CHANTILLY, France/NEW YORK -- Finance and central bank chiefs from the Group of Seven major economies agreed Wednesday to "act quickly" in response to Facebook's plans to introduce a digital currency.
French Economy and Finance Minister Bruno Le Maire revealed the G-7 consensus on the social media company's Libra coin at a news conference after the first day of meetings.
Le Maire added that nations' sovereign right to issue currencies should not be infringed.
A working group established by the G-7 to study digital coins like Libra presented a report at the meetings. Major areas of interest include protecting users' privacy and preventing the misuse of the digital currency in money laundering.
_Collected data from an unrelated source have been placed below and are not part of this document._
DFT results

ordered Sn1.5Ge3.5C (Cm) | r2SCAN meta-GGA | average of the 4 shortest interatomic distances from the C site 2.072 Å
In4BAs3Sb2 (space group Cm) | vdW-DF-cx | calculated band gap 0.00 eV
Mn₄BC (space group I422) | PBEsol+DMFT | calculated band gap 0.00 eV
TaRuAgNi (space group Pmmm) | DFT-LDA | calculated band gap 0.00 eV
Li2O (space group P42/mnm) | r2SCAN meta-GGA | calculated band gap 4.21 eV [experiment: Li2O (Fm-3m): band gap = 8.0 eV]
AlInO₂Cl₂ (space group Pmm2) | DFT-LDA | calculated band gap 3.11 eV
GaAl3N4 (space group C2/m) | HSE06 hybrid DFT | calculated band gap 4.64 eV [experiment: GaAl3N4 (alloy, P63mc): band gap = 5.2 eV (film, doped, 295 K, photoluminescence)]
AlB₃N₄ (space group P4̄3m) | DD-RSH-CAM | calculated band gap 5.83 eV
monoclinic BaCO₃ (space group P2₁/m) | HSE06 hybrid DFT | calculated band gap 6.29 eV
ordered Cs₂S₀.₅Te₀.₅ (space group R3̄m) | GGA-PBEsol | calculated band gap 1.85 eV
Al₄P₂AsSb (space group Amm2), +0.75% biaxial strain in the (001) plane | HSE12 | calculated band gap 1.37 eV
SrPd₂Ga (space group R3̄m) | HSE06 hybrid DFT | calculated band gap 0.00 eV
Al₃P₂As (space group C222) | rSCAN | calculated band gap 1.68 eV
MgZn3S4 (space group P-4m2) | GW (G₀W₀@r2SCAN) | calculated band gap 3.93 eV [experiment: Zn0.75Mg0.25S (alloy, P63mc): band gap = 3.95 eV (film, 300 K, optical transmission)]
Pb₄SSe₂Te (space group R3m), -1.5% biaxial strain in the (11-20) plane | r2SCAN+SOC | calculated band gap 0.00 eV
ordered Sr₀.₅Ca₀.₅O₂ (space group P2/c) | HSE06 hybrid DFT | calculated band gap 5.19 eV
ordered ScTe₀.₅Se₁.₅ (space group P1), -4.5% biaxial strain in the (010) plane | HSE06 hybrid DFT | calculated band gap 0.83 eV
DFT results

formula; space group; case; method; maximum spin magnetic moment on a single atom [μB]
RbKAgP; P21/m; neutral missing phosphorus atom (VP), 32 atoms per supercell; DD-RSH-CAM; 0.024
Mn3Al4; I4/mmm; Re substituting for Mn (8-fold site), 1 in 15; r2SCAN; 3.494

1. modified-fluorite O2Ru: PET-OMat-S (machine-learned potential) volume 10 Å³/atom [observed: O2Ru (P42/mnm): volume = 10.46 Å³/atom (diffraction)]
2. FeNi6Pt (Fm-3m): EAM (force field) volume 11 Å³/atom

Calculated properties

Q: What does vdW-DF3-opt1 give for orthorhombic MgInGaO4 [Imma]?
A: The calculated widest gap near the Fermi level is 1.939 eV and the calculated gap between filled and empty levels is 1.939 eV.

Q: What does r²SCAN50 give for rhombohedral AgNCO [R-3]?
A: The calculated widest gap near the Fermi level is 7.500 eV and the calculated gap between filled and empty levels is 7.500 eV.

Q: What does WC give for the hexagonal Zr4InC2S(11-20) surface [P-6m2] (thickness t = 8.4 Å)?
A: The density of states within about 0.2 eV of the Fermi level is 0.596 states/eV per atom.

Task: estimate the TM result for the monoclinic Sr2ZnNAs(100) surface [P2_1/m] (thickness t = 19.5 Å).
Answer: electron affinity 1.64 eV

Q: What does HISS+SOC give for tetragonal BaPd2Sn2 [P4/nmm]?
A: The density of states within about 0.2 eV of the Fermi level is 0.459 states/eV per atom.

Task: estimate the GGA-PBEsol result for orthorhombic PtSbSe [Pmn2_1].
Answer: volume 22.1 Å³ per atom

Q: What does r²SCAN give for a neutral hafnium-site vacancy (V_{Hf}) in tetragonal MgHf2Ga9 [P4/mmm] (24-atom host supercell)?
A: The density of states within about 0.4 eV of the Fermi level is 0.375 states/eV per atom.

Task: estimate the r²SCAN result for trigonal Al6AsN5 [P31m].
Answer: median energy of the optical transitions 7.636 eV and energy of mixing from AlN and AlAs in the P63mc structure 180.6 meV/atom

Task: estimate the r²SCAN result for monoclinic Sr4NbSb3O14 [Cm] (remark: doubtful: the cell and its end members may not have kept one structure).
Answer: energy of mixing from Sr2Nb2O7 and Sr2Sb2O7 in the Cmc21 structure -6.742 meV/atom

Task: estimate the HSE06+D3 result for a sheet of GaCl [C2/m] (2 layers).
Answer: cleavage energy 0.13 J/m²

Q: What does HSE06+D3(BJ) give for sulfur at the selenium position (S_{Se}) (site 6 of 7) in trigonal Hf3Zr2Se7Te3 [P3m1] (1/21 substitution)?
A: The substitution energy is -0.50 eV.

Q: What does r²SCAN give for neutral copper on the ruthenium site (Cu_{Ru}) in monoclinic RuCuAl6 [P2/m] (32-atom host supercell)?
A: The density of states within about 0.4 eV of the Fermi level is 0.376 states/eV per atom.

Task: estimate the r²SCAN result for the cubic SrTl(110) surface [Pm-3m] (thickness t = 8.5 Å).
Answer: work function 3.23 eV

Q: What does BEEF-vdW give for monoclinic BaSrV4Mo2O16 [C2/m]?
A: The largest spin moment on one atom is 1.252 μB.

Q: What does v2-sregTM give for the tetragonal Mg3IrAu2(101) surface [P4/mmm] (thickness t = 15.0 Å)?
A: The density of states within about 0.2 eV of the Fermi level is 0.388 states/eV per atom.

Q: What does r²SCAN give for a (110)-oriented slab of Rh5CoAl4 (~8 Å thick, outermost Al replaced by Ga)?
A: The density of states within about 0.2 eV of the Fermi level is 0.539 states/eV per atom, the spin polarisation near the Fermi level is -17.73 % and the largest spin moment on one atom is 2.317 μB.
PET-MAD-S 1.6 (machine-learned potential) gives a (11-20)-oriented surface of Al2Ga2As3Sb [R3m, No. 160] (4.1 Å thick film) a surface energy σ of 0.6 J/m^2.

GGA-PBEsol gives a (110)-oriented surface of Li2AgCd intermetallic [F-43m, No. 216] (11.4 Å thick film) a surface energy σ of 0.8 J/m^2.

PBE+D3(BJ) gives a (001)-oriented surface of Na2CdSnS4 (sodium cadmium tin sulfide) [I-42m, No. 121] (6.6 Å thick film) (remark: doubtful: it includes the strain energy of another functional's geometry) a surface energy σ of 0.8 J/m^2.

r2SCAN+rVV10 predicts that a (11-20)-oriented surface of ZrWTi2C4 (zirconium tungsten titanium carbide) [R-3m, No. 166] (7.8 Å thick film) (remark: doubtful: it includes the strain energy of another functional's geometry) has a surface energy σ of 3.6 J/m^2.

GGA-PBEsol gives the (100) surface of K2S3 [Cmc21] (7.1 Å film) a surface energy σ of 0.3 J/m^2.

GGA-PBE predicts that a (110)-oriented surface of AlFe2Si (aluminum iron silicide) [Fm-3m, No. 225] (3.9 Å thick film) (remark: doubtful: it includes the strain energy of another functional's geometry) has a surface energy σ of 2.3 J/m^2.

MACE-MPA-0 (machine-learned potential) gives a (100)-oriented surface of NdRh2Si2 (neodymium rhodium silicide) [I4/mmm, No. 139] (4.1 Å thick film) a surface energy σ of 1.5 J/m^2.

GGA-PBEsol predicts that the (100) surface of K2PbPCl [Cmmm] (13.1 Å film) (remark: doubtful: it includes the strain energy of another functional's geometry) has a surface energy σ of 0.1 J/m^2.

DFT results

According to DFT (r2SCAN), Ca₂C₃ [I4̄3d] has a density of 2.55 g/cm3, a ΔE vs. competing phases of 146 meV atom⁻¹, a cohesive energy (E_coh) of 5.54 eV per atom and a N(EF) of 0.28 per eV per atom.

Also on Wednesday, Libra chief David Marcus was grilled in four hours of testimony at a U.S. House hearing on questions on financial system risks and money laundering loopholes that the cryptocurrency could enable.
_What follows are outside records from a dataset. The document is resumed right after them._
DFT results

When C4H6N2S2Sn (Pmmn) is measured, the volume is 13.92 Å³/atom (174 K, diffraction). According to r²SCAN+D3(BJ), orthorhombic C4H6N2S2Sn in Pmmn has a V/N of 13.6 Å3/atom. According to HSE06 hybrid DFT, orthorhombic SnSbSe in Pnna (constrained to the SnAsSe lattice) has a theoretical minimum vertical band gap of 1.653 eV.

Simulation summary

H2 on the clean Ta-terminated (0001) surface of θ-TaN, coverage 1.12 per nm², reacted: split into 2 × H (on Ta), 1 H-H bond opened by RPBE (remark: the surface is metastable, as it has a lower form) -> closest bonding distance of adsorbate H to surface Ta 2.02 Å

Computed values

GFN1-xTB (tight binding) predicts that Nb2WReS8 (space group Pmm2) (Pmm2 order with 57% unlike pairs) (remark: doubtful: it includes the strain energy of another functional's geometry) has an energy relative to the Pmm2 ordering with 0% unlike pairs of -91.00 meV atom⁻¹. r2SCAN+rVV10 predicts that TiNiPt₂AlGa (space group Amm2, No. 38) (remark: doubtful: it includes the strain energy of another functional's geometry) has an energy relative to the Pmm2 ordering with 0% unlike pairs of 3.952 meV atom⁻¹.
When a 2D slab of AlN is calculated with PBE0@PBE, the calculated smallest direct gap is 5.620 eV.
We ran GW (G0W0@PBE) on O3SiZn (#155) and found that its calculated smallest direct gap is 5.988 eV.
When scheelite-type KTcO4 (I41/a) (at 3 GPa) is calculated with GGA-PBE, the calculated smallest direct gap is 3.311 eV.
When O6TeW (#127) is calculated with r²SCAN, the calculated smallest direct gap is 1.103 eV.
We ran LDA on a 2D slab of MoTe4W and found that its calculated smallest direct gap is 1.206 eV.
We ran GW (G0W0@PBE) on BiLuO3 (P3m1) (remark: doubtful) and found that its calculated smallest direct gap is 2.449 eV.
As measured, unstrained OsSbS (P21/c) has a band gap of 1.2 eV (powder, 300 K, handbook value). We ran HSE on OsSbS (P21/c) (on the lattice of FeSbS) and found that its calculated smallest direct gap is 2.358 eV.
When PbTe (Fm-3m) is measured, the smallest direct gap is 0.32 eV (rocksalt, 300 K). When B1 PbTe is calculated with B3LYP, the calculated smallest direct gap is 1.754 eV.
We ran PBEsol+U on BaCaO6TiZr (#216) and found that its calculated smallest direct gap is 2.639 eV.
We ran WC on Ba2O6SnTi (#225) and found that its calculated smallest direct gap is 2.715 eV.
When AlIn2N3 (#156) is calculated with GW (G0W0@PBE), the calculated smallest direct gap is 0.814 eV.
When a sheet of InGa5Te6 (-2.4% biaxial strain in its plane) is calculated with r2SCAN+D3(BJ), the calculated smallest direct gap is 1.698 eV.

Marcus was repeatedly asked to commit not to launch the virtual currency before appropriate regulatory measures are put into place.
House representatives also voiced criticisms and mistrust over Facebook's record on privacy and in allowing Russia's alleged election meddling, after U.S. senators struck a similar tone in a hearing a day prior.
Brad Sherman, a Democratic representative for Facebook's home state of California, also pointed out that while the tech giant claims to want to serve the world's unbanked, it would not be able to launch Libra in India, a country with one of the largest unbanked populations in the world, where cryptocurrency is illegal.
Libra has been met with suspicion from lawmakers and monetary authorities in multiple countries.